After picking up the 85lb vise I just HAD to go into their walk in type store. They had bins and bins of drill bits of all descriptions, reamers, and endmills in HSS and carbide flavors. All used (some new drill bits in packages) and all for $4/lb, mix and match. Plus they had all sorts of other tooling, tool holders, horizontal mill stuff, and just tons of other junk.

Good drill bits, reamers and end mills are like jewelery to me and if it's shiney I have a heckuva time not picking it up :-). Kind of like a monkey I suppose. Before I knew it I had 5 lbs of drill blanks, bits, a couple reamers, and some endmills and HAD to get out of there before OD'ing on 'stuff'.

At home I got the vise up on the workbench without scattering organs all over the floor, and began to figure out how to take it apart to clean it up. Finally got it apart and cleaned all the chips and gunk and crud out. More importantly I got it back together and oiled up .

My current mill is half of a real POS mill-lathe combo (they do make some nice ones, but mine isn't one) and the table is only 9" x 7". I manfully heaved this honker vice up on the table. I can only anchor it in one direction due to the vise's 9" width, and it literally covers the table! Even better, there is now only about 4" of room between a 3/8" endmill and the top of the vice with the quill full up!

Oh well, at least I have the vise. One of these days I'll have a real milling machine to put it on. In the meantime, I suppose it's a good place to store it.

..............Buckshot

Willbird
06-23-2005, 03:45 AM
The Kurt is a nice Vise, while you have time whittle yourself out a few sets of soft steel jaws, then you can mill and bore them to hold weird objects, you can make them taller and with the bolt holes in center top to bottom and they will be then double sided. If you make them thick enough you can counterbore both sides and end up with them 4 sided. A set with Vees both ways is nice, one can cut Vees at an angle to hold parts at 45 or 30 degrees when needed (I usually only cut the V in the fixed jaw

I'm not sure if you already have done so or not but you can buy a set of 1/8" thick parallals in 1/8" increments from 1/2" to 2" for like 30 bucks if you shop enco and such, I struggled with a motly assortment of parallals for years before doing so, wish I had sooner.

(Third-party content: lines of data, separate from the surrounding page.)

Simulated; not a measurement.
{"formula": "NiAu2GaO6", "space_group": "C2/c", "property": "Bader charges", "method": {"name": "r²SCAN+U (U = 2.4 eV on Ni), with Bader's analysis of the density", "program": "our DFT code", "known_error": "In our tests on over 100 crystals, our DFT code's and VASP's mean charges of an element differed by 0.01 e in the median, and by about 0.3 e at most, in perchlorates, where our DFT code's match a calculation with all the electrons."}, "notes": ["Sites are numbered by element in the order of the structure's list, and are given only where an element's atoms differ by 0.05 e or more.", "A Bader charge is not an oxidation state: in a salt it's usually smaller, and in an alloy it also counts how the atoms share the space.", "Our own script averages the atoms' charges, and gives any maximum of the density on a bond between two like atoms of a non-metal or metalloid to those atoms.", "The values leave out spin–orbit coupling.", "The remaining notes are on the crystal's structure and ground state.", "In our tests on oxides, the gap in r²SCAN with a U missed measured ones by 0.5 eV on average, and was about as often too wide as too narrow.", "r²SCAN+U can choose the wrong magnetic order, or give one to a crystal that really has none."], "values": {"mean_charges_e": {"Ni": 1.47, "Au": 1.22, "Ga": 1.99, "O": -0.98}, "charges_of_unlike_sites_e": {"O1": -1.0, "O2": -1.01, "O3": -0.94}, "mean_basin_volumes_Å3": {"Ni": 8.0, "Au": 15.8, "Ga": 8.0, "O": 10.8}}, "structure": {"cell": {"a": 11.226, "b": 7.268, "c": 5.643, "beta": 102}, "sites": [["Ni", "4e", 0, 0.112, 0.25], ["Au", "8f", 0.2418, 0.3628, 0.2415], ["Ga", "4e", 0, 0.7031, 0.25], ["O", "8f", 0.0715, 0.2965, 0.0991], ["O", "8f", 0.0857, 0.0778, 0.6281], ["O", "8f", 0.169, 0.3843, 0.7152]], "relaxed_in": "r²SCAN+U (U = 2.4 eV on Ni)", "starting_structure": "a calculated one from the Alexandria database"}, "ground_state": {"method": "r²SCAN+U", "program": "our DFT code", "energy_above_hull_meV_per_atom": 113, "magnetic_order": "antiferromagnetic"}, "run_times": {"this_property": ["Our DFT code, r²SCAN+U single point with Bader charges (40 atoms, 96 k-points, spin-polarised): 2.0 min on 16 vCPUs (AMD EPYC)."]}}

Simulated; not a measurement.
{"formula": "Zr3Al5", "space_group": "Pmmm", "property": "orbital make-up of the electronic states", "method": {"name": "r²SCAN, with Löwdin's projections of the states", "program": "our DFT code", "known_error": "In our tests on 61 crystals, our DFT code and VASP agreed within 0.05 eV on a centre and 1 point on a share nine times in ten, but another choice of orbitals often changes a share by 10 to 60% of itself, and typically moves a centre by 0.1 eV, or by 0.3 for an early metal's d and 0.7 for a metal's p."}, "notes": ["Our DFT code projects the states on free atoms' orbitals, made orthogonal by Löwdin's method, and our own script averages over energy, so counts and shares are approximate.", "A shell's centre is the mean energy of the middle 80% of its filled states, over all its element's atoms, and its marks are the means around their 10% and 90% points. Its count includes its share of the bonds, so a formally empty shell has one too.", "Energies are from the Fermi level, and states are counted down to −17 eV. A shell may have gaps between its marks, so its centre is a mean and needn't be a level. Weight in a distant band can pull a mark far out, and the centre too.", "Densities of states are of both spins, and are converged to about 5%, except beside narrow peaks and in dips. Those at the Fermi level are averaged over about 0.1 eV, so beside a steep edge they take in its tail.", "The rest of the states lies in shells that aren't named, such as most elements' outer s, or in no orbital, as between the atoms. Most metals' empty p shells aren't projected on, so their neighbours' counts and shares take in part of that weight."], "caution": "The crystal's structure or ground state is in some doubt; see the notes after the results.", "structure": {"cell": {"a": 4.071, "b": 4.196, "c": 8.583}, "sites": [["Zr", "1a", 0, 0, 0], ["Zr", "2s", 0.5, 0, 0.2719], ["Al", "1c", 0, 0, 0.5], ["Al", "1f", 0.5, 0.5, 0], ["Al", "1h", 0.5, 0.5, 0.5], ["Al", "2r", 0, 0.5, 0.2455]], "relaxed_in": "r²SCAN", "starting_structure": "a guess, made by putting other elements into another crystal's structure, and relaxing or resizing it with learned potentials"}, "values": {"filled_shells": {"Zr 4d": {"electrons_per_atom": 3.3, "centre_eV": -1.91, "lower_mark_eV": -4.9, "upper_mark_eV": -0.3}, "Al 3p": {"electrons_per_atom": 2.1, "centre_eV": -3.09, "lower_mark_eV": -6.8, "upper_mark_eV": -0.9}}, "states_at_the_fermi_level_per_eV_per_atom": 0.44, "mean_states_per_eV_per_atom_in_ranges_from_the_fermi_level": {"−1.5 to 0 eV": 0.57, "−0.3 to 0 eV": 0.6, "0 to 0.3 eV": 0.35, "0 to 1.5 eV": 0.44}, "shares_at_the_fermi_level_percent": {"Zr 4d": 68, "Al 3p": 22, "the rest": 11}, "states_at_the_fermi_level_per_eV_per_atom_of_its_element": {"Zr 4d": 0.8, "Al 3p": 0.15}}, "ground_state": {"method": "r²SCAN", "program": "our DFT code", "energy_above_hull_meV_per_atom": 76, "magnetic_order": "none"}, "notes_on_the_results": {"notes": ["Within 1.5 eV of the Fermi level the density of states, per eV and atom and averaged over about 0.1 eV, is highest (0.70) at −1.40 eV. Within 1.5 eV of the Fermi level it is lowest (0.34) at +0.25 eV.", "The remaining notes are on the crystal's structure and ground state.", "Another structure of this formula, one built by analogy with a form of Zr₃Ga₅, in space group Cmcm, lies 45 meV per atom below the crystal."]}, "run_times": {"this_property": ["Our DFT code, r²SCAN single point with density of states (8 atoms, 324 k-points, 2,048-point k-mesh for the density of states): 18 s on 16 vCPUs (Intel Xeon)."]}}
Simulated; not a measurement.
{"formula": "Ra2YbRuO6", "space_group": "Fm-3m", "property": "band gap", "method": {"name": "HSE06, without phonons or spin–orbit coupling", "program": "dft", "known_error": "In our one test on a magnet of a 4d or 5d metal HSE06's gap was about 2 eV wider than the measured one, and in 44 magnetic insulators of 3d metals it missed by 0.7 eV on average."}, "notes": ["Whether the gap is direct is judged in the zone of the magnetic cell, which is twice as large as the crystal's primitive cell and folds its bands.", "HSE06 with spin–orbit coupling isn't set up here for magnets.", "Spin–orbit coupling, which is left out, splits a partly filled f shell, and may change this gap markedly.", "The remaining notes are on the crystal's structure and ground state.", "Nearly all the compounds of Ra from which the hull is built are copies of like elements' compounds, so a missing competing phase is likelier than usual.", "r²SCAN binds trivalent Yb too weakly, by about 0.6 eV for each Yb atom beyond its usual error, and divalent YbCl₂ by 0.4, in our tests against measurement. It also puts Yb's filled 4f levels too high, which narrows the gap of a compound of divalent Yb or closes it.", "r²SCAN can choose the wrong magnetic order, or give one to a crystal that really has none."], "caution": "Some of these results are doubtful; see the notes after them.", "structure": {"cell": {"a": 8.385}, "sites": [["Ra", "8c", 0.25, 0.25, 0.25], ["Yb", "4a", 0, 0, 0], ["Ru", "4b", 0.5, 0.5, 0.5], ["O", "24e", 0.2647, 0, 0]], "relaxed_in": "r²SCAN", "starting_structure": "a guess, made by putting other elements into another crystal's structure, with its cell estimated from like compounds, by learned potentials and a fit to DFT's volumes"}, "values": {"band_gap_eV": 2.22, "gap_type": "indirect", "least_direct_gap_eV": 2.28, "band_gap_with_spin_orbit_eV": null}, "ground_state": {"method": "r²SCAN", "program": "dft", "energy_above_hull_meV_per_atom": 0, "band_gap_eV": 0.42, "magnetic_order": "antiferromagnetic", "kind_of_order_is_decided_in_this_method": false}, "notes_on_the_results": {"notes": ["HSE06 can hold up moments and open a false gap in a compound of a 4d or 5d metal that is really a metal, as many ruthenates and molybdates are.", "The remaining notes are on the crystal's structure and ground state.", "Two compounds that might be among its lowest competing phases, Ra₃YbRu₂O₉ (structure by analogy, space group P6_3/mmc, with 30 atoms in its primitive cell) and Ra₄YbRu₃O₁₂ (structure by analogy, space group R-3m, with 20 atoms in its primitive cell), went uncalculated, so the energy above the hull may be too low.", "The magnetic order is undecided, since the states that were compared may fill their orbitals differently.", "The ground state leaves out spin–orbit coupling, which is strong on Ru, and can change or remove the moments, and with them the order and any gap."]}, "run_times": {"this_property": ["HSE06 single point with band energies, with its SCF unconverged (20 atoms, 18 k-points, bands at 8 k-points, spin-polarised): 77 s on 32 vCPUs (Intel Xeon).", "HSE06 single point with band energies (20 atoms, 18 k-points, bands at 8 k-points, spin-polarised): 22 min on 32 vCPUs (Intel Xeon).", "Together these used 12 vCPU-hours."]}}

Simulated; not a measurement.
{"formula": "ZnO", "space_group": "P6_3mc", "property": "Bader charges", "method": {"name": "r²SCAN, with Bader's analysis of the density", "program": "our DFT code", "known_error": "In our tests on over 100 crystals, our DFT code's and VASP's mean charges of an element differed by 0.01 e in the median, and by about 0.3 e at most, in perchlorates, where our DFT code's match a calculation with all the electrons."}, "notes": ["A Bader charge is not an oxidation state: in a salt it's usually smaller, and in an alloy it also counts how the atoms share the space.", "Our own script averages the atoms' charges, and gives any maximum of the density on a bond between two like atoms of a non-metal or metalloid to those atoms.", "The remaining notes are on the crystal's structure and ground state.", "A crystal with this formula and space group has been made, but this one began from another, predicted structure, and needn't have the same arrangement of atoms.", "The gap of an oxide of Zn, Cd, In or tetravalent Sn in r²SCAN is often half the real one."], "values": {"mean_charges_e": {"Zn": 1.28, "O": -1.28}, "mean_basin_volumes_Å3": {"Zn": 10.5, "O": 13.1}}, "structure": {"cell": {"a": 3.224, "c": 15.732}, "sites": [["Zn", "2a", 0, 0, 0], ["Zn", "2b", "1/3", "2/3", 0.1665], ["Zn", "2b", "1/3", "2/3", 0.8333], ["O", "2a", 0, 0, 0.1252], ["O", "2b", "1/3", "2/3", 0.292], ["O", "2b", "1/3", "2/3", 0.9588]], "relaxed_in": "r²SCAN", "starting_structure": "a calculated one from the Open Quantum Materials Database"}, "ground_state": {"method": "r²SCAN", "program": "our DFT code", "energy_above_hull_meV_per_atom": 6, "magnetic_order": "none"}, "notes_on_the_results": {"notes": ["The remaining notes are on the crystal's structure and ground state.", "The crystal lies 6 meV per atom above another structure of this formula, a measured one (COD 2300450) in space group P6_3mc too but with its atoms arranged differently."]}, "run_times": {"this_property": ["Our DFT code, r²SCAN single point with Bader charges (12 atoms, 432 k-points): 15 s on 4 vCPUs (AMD EPYC)."]}}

Kurt now makes a super 6" too that will actually hold 7", and their are generic copies as well.

The old bridgeport brand vises have the advantage of having deeper jaws, altho you can make tall jaws for the Kurt, and the wedge that pulls the moving jaw DOWN sure works nicer I think.

if you think the 6" is heavy try an 8" WITH the swivel base. :-)

I'm sure you have been round long enough to know you can use a sine bar on a Kurt vise to set angles, lay it on top of the moving jaw and against the backside of the removible jaw, set your sine bar to the angle and twiddle the vise until the sine bar indicates straight. This is handy for milling bolt action magazine boxes out in stocks, you can simply reverse the sine bar to set the angle to mill the other side of the mag box.